Things are looking up for the shopping center industry this year, after a challenging 2017, says CBL Properties CEO Stephen D. Lebovitz.
“2017 was a tough year, with all the [retailer] bankruptcies, but 2018 is off to a better start,” Lebovitz told CNBC's Power Lunch, noting that retail sales at his properties were up by 4 percent during the first quarter and that retailer bankruptcies are easing.
The company has shed about 30 of its less productive properties and is working to revamp the rest by bringing in fresh tenants and uses, he reports. The firm now holds 119 properties across 27 states.
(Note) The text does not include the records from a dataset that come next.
Relaxed point defects in Sr3As2O8 (R-3m)

Each is one defect in a periodic cell, named by the atoms that it adds and removes. Nearby atoms may have rearranged, and its site needn't be the most stable one. Unless it was free, the lattice is the bulk crystal's, which may come from another functional.

One O vacancy (As12O47Sr18), relaxed in r2SCAN:
77
Lattice="-2.7942 -8.066 6.6879 -11.1766 -6.4528 13.3758 -8.3825 -1.6132 -6.6879" pbc="T T T"
O -9.741 -2.548 -4.616
O -5.443 -1.629 -2.051
O -9.856 -4.176 -1.985
O -7.074 -3.843 -1.958
As -5.58 -3.209 -1.456
O -11.147 -6.562 -0.191
O -2.809 -1.507 -0.194
Sr -8.374 -4.998 0.031
O -5.561 -3.121 0.215
As -11.194 -6.481 1.486
As -2.792 -1.623 1.482
O -15.319 -5.755 1.991
O -12.506 -5.555 2.011
O -2.89 -3.229 1.988
O -11.353 -8.06 2.086
O -9.732 -5.834 2.053
O -6.911 -5.549 2.063
Sr -14.001 -8.067 2.627
Sr -8.39 -8.069 2.632
Sr -5.684 -3.167 2.585
Sr -11.191 -9.698 4.071
Sr -2.848 -4.885 4.068
Sr -8.379 -4.777 4.059
O -15.482 -7.421 4.623
O -4.298 -7.301 4.64
O -7.067 -7.097 4.643
O -11.022 -4.899 4.585
O -12.667 -7.127 4.692
O -5.502 -4.815 4.708
O -13.723 -9.714 4.781
O -9.942 -7.49 4.786
As -13.974 -11.328 5.237
As -11.208 -6.454 5.232
As -5.625 -6.424 5.224
O -16.755 -9.736 6.489
O -8.464 -4.808 6.467
Sr -16.73 -12.796 6.699
Sr -8.236 -8.084 6.724
Sr -14.107 -7.99 6.723
Sr -2.897 -8.03 6.696
O -14.078 -11.441 6.906
O -5.64 -6.504 6.902
O -11.273 -6.294 6.898
As -11.193 -9.683 7.86
As -8.386 -4.835 8.143
As -16.805 -9.674 8.167
O -11.263 -11.262 8.64
O -12.54 -8.845 8.628
O -15.366 -8.983 8.733
O -9.81 -8.932 8.652
O -18.114 -8.739 8.694
O -8.483 -6.433 8.694
O -16.96 -11.249 8.767
O -6.894 -8.795 8.78
Sr -19.597 -11.325 9.315
Sr -13.878 -11.22 9.268
Sr -11.183 -6.567 9.258
Sr -8.463 -8.089 10.749
Sr -16.739 -12.893 10.75
Sr -13.945 -8.066 10.755
O -19.419 -12.968 11.326
O -7.028 -10.34 11.287
O -15.468 -10.613 11.37
O -9.856 -10.512 11.366
O -12.626 -10.396 11.372
O -11.148 -8.067 11.37
As -19.566 -14.557 11.893
As -11.207 -9.663 11.932
O -16.833 -12.871 13.178
Sr -13.938 -11.405 13.384
O -19.481 -14.536 13.574
O -11.203 -9.66 13.606
As -16.771 -12.893 14.857
O -16.89 -14.486 15.421
O -15.335 -12.197 15.402
O -12.49 -12.016 15.44
O -12.635 -13.637 18.06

“In the fourth quarter, 70 percent of our leasing was nonapparel,” Lebovitz said. “So we’re bringing in entertainment, fitness, value, service — all types of new uses that are going to create experience for the customer [and] that will bring them off their couch and into the property.”
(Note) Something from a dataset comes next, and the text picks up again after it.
Relaxed structures from a DFT study of a Si dangling bond (backed by three O) near the interface of SiO2 on Si(001) (model 3)

They can include metastable forms and reference structures, such as a clean host or a free molecule. Learned potentials proposed many of the starting structures, and made any amorphous part.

“It’s always been a business where there [were] changing uses. Most of the retailers [here] when I started don’t even exist anymore”
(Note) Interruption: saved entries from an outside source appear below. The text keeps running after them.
Relaxed point defects in C4H4O3N2 (P212121)

Each is one defect in a periodic cell, named by the atoms that it adds and removes. Nearby atoms may have rearranged, and its site needn't be the most stable one. Unless it was free, the lattice is the bulk crystal's, which may come from another functional.

One interstitial H atom (C32H33N16O24, charge -1), loosely relaxed in r2SCAN+rVV10:
105
Lattice="4.7802 -7.0091 0 -4.7802 -7.0091 0 0 0 -14.4794" pbc="T T T"
O 0.92 -3.974 -14.252
H -1.366 -2.23 -14.251
H -1.389 -9.438 -14.21
O 0.934 -11.169 -14.086
C 0.123 -4.384 -13.428
C 0.111 -11.56 -13.267
C -1.276 -2.326 -13.17
C -1.3 -9.509 -13.126
O 0.826 -6.709 -13.043
N -0.916 -3.699 -12.855
N -0.948 -10.867 -12.763
H -0.529 -8.817 -12.775
C 0.072 -5.786 -12.805
H -0.514 -1.637 -12.796
H -2.249 -9.253 -12.658
H 2.549 -9.114 -12.699
O -3.926 -6.818 -12.694
C 0.04 -12.922 -12.536
C -1.613 -4.521 -11.973
N -0.98 -5.749 -11.93
C 3.11 -4.7 -11.882
N 3.728 -5.901 -11.731
H -1.402 -6.532 -11.41
O 2.048 -4.358 -11.352
O -2.61 -4.222 -11.341
H 1.081 -7.128 -10.954
H 3.176 -7.02 -10.816
H 1.275 -9.801 -10.704
H 1.372 -3.031 -10.452
O -2.169 -7.72 -10.407
O 2.819 -7.762 -10.179
N 0.862 -9.053 -10.144
C 1.45 -7.734 -10.119
N 0.955 -2.255 -9.914
C -3.18 -8.05 -9.804
C -0.076 -9.248 -9.198
O -0.789 -10.229 -9.016
H -2.56 -5.675 -8.993
C -0.107 -2.342 -9.046
H 0.504 -12.216 -8.933
N -3.877 -7.27 -8.892
N 0.901 -7.188 -8.87
O -0.852 -3.283 -8.878
H 2.225 -5.594 -8.775
H 0.512 -5.11 -8.829
C -3.526 -5.901 -8.547
C -0.098 -7.946 -8.391
C 1.22 -5.846 -8.435
C -0.121 -0.981 -8.322
O -0.886 -7.661 -7.485
H -3.461 -5.821 -7.463
O 3.92 -7.624 -7.429
H 1.189 -5.83 -7.347
H -0.967 -11.598 -7.14
H -1.04 -4.684 -7.052
O 1.45 -9.969 -6.884
O 1.472 -2.932 -6.947
C -1.065 -11.603 -6.055
C 2.268 -9.567 -6.089
C -2.489 -9.543 -6.147
C -1.1 -4.63 -5.967
H 2.946 -5.304 -5.746
H -0.115 -11.866 -5.595
N -1.429 -10.259 -5.629
H -1.867 -5.317 -5.603
N -1.435 -3.266 -5.585
O -3.232 -7.262 -5.512
O 1.533 -7.276 -5.453
H -0.139 -4.886 -5.526
C -2.454 -8.187 -5.416
C 2.31 -8.203 -5.366
C -0.725 -9.484 -4.731
C -0.718 -2.482 -4.706
N -1.376 -8.283 -4.577
N 3.409 -8.292 -4.552
O 0.305 -9.794 -4.141
O 0.328 -2.782 -4.137
H -0.964 -7.52 -4.023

Many of these newcomers are e-tailers that have realized they need physical stores if they are to thrive, Lebovitz said. CBL is now working with 25 such prospective e-tailer tenants.
No one need overplay the challenges facing the industry, Lebovitz opined. “It’s always been a business where there [were] changing uses,” he said. “Most of the retailers [here] when I started don’t even exist anymore; [there are] always different types of uses going in.”